It is submitted that the consideration of the Sponsor’s rights by the Judge was a matter relevant to the substance of the decision and consideration of the Sponsor’s rights was necessary in the proportionality assessment required under Article 18 (1)(r).”
Upper Tribunal hearing
20. In oral argument, Mr. Deller for the Secretary of State submitted that the sponsor’s rights under the Withdrawal Agreement were not in the scope of the appeal.   She was residing in the UK in accordance with Article 10(1)(a) of the Withdrawal Agreement.
21. For the claimant, Mr. McGarvey sought to argue that the Upper Tribunal need not engage with the guidance in Celik (EU exit; marriage; human rights) [2022] UKUT 00220 (IAC), handed down on 19 July 2022, which post-dated the First-tier Tribunal decision.
22. Mr. McGarvey argued that Celik had changed the law, and that the First-tier Tribunal could not be criticised for failing to apply the law as therein set out. He asked us to uphold the decision of the First-tier Tribunal and dismiss the Secretary of State’s appeal.

Celik (EU exit; marriage; human rights) [2022] UKUT 220 (IAC)
23. Mr McGarvey’s argument that Celik changed the law is unarguably bad: the decision in Celik is a declaratory clarification of the effect of the Withdrawal Agreement where a person’s entry and residence were not being facilitated before the end of the Transition Period on 31 December 2020.
24. It is implicit in Mr McGarvey’s submissions that he accepts that Celik, if applicable, is fatal to the claimant’s application: the claimant does not dispute that he was not a person whose residence was being facilitated at the end of the Transition Period, and therefore, the concept of proportionality or the principle of fairness cannot be invoked on his behalf.

▶ _Assigned task_
Decide whether each of these statements agrees with the text on the Upper Tribunal hearing, answering yes or no and quoting the words that settle it.
1. Mr. Deller submitted that the sponsor’s rights under the Withdrawal Agreement fell within the scope of the appeal.
2. Celik was handed down later than the First-tier Tribunal decision.
3. Mr. McGarvey asked for the Secretary of State’s appeal to be allowed.

▶ _Dataset section_

DFT results

4H-SiC, silicon vacancy, 4H polytype, charge -3, spin 1/2, on the quasi-cubic site of Si, about Cs symmetry, nucleus: C with 4 Si at 1.88 to 1.91 Å, 2.91 Å from the atom with the most spin, mean of 2 alike | r2SCAN on HSE06 geometries (remark: in a test radical the isotropic part was over 25% off the all-electron value) | ¹³C Fermi contact term a 18.4 MHz | anisotropic ¹³C HFC A_aniso (A∥ = A_iso + 2A_aniso) 4.63 MHz
C (#227), arsenic–vacancy pair, charge +1, spin 1, about D3d symmetry, nucleus: C with 3 C at 1.51 to 1.54 Å and 1 As at 2.02 Å, with the most spin, mean of 6 alike | hybrid DFT (HSE06) | ¹³C Fermi contact term a 29.8 MHz | anisotropic ¹³C HFC A_aniso (A∥ = A_iso + 2A_aniso) 11.8 MHz | integrated spin magnetization in the atom's Voronoi volume 0.201 electrons | PAW-sphere s spin population of the atom 0.012 electrons | PAW-sphere p spin population of the atom 0.129 electrons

▶ _Result_
1. No: "were not in the scope of the appeal"
2. Yes: "which post-dated the First-tier Tribunal decision"
3. No: "dismiss the Secretary of State’s appeal"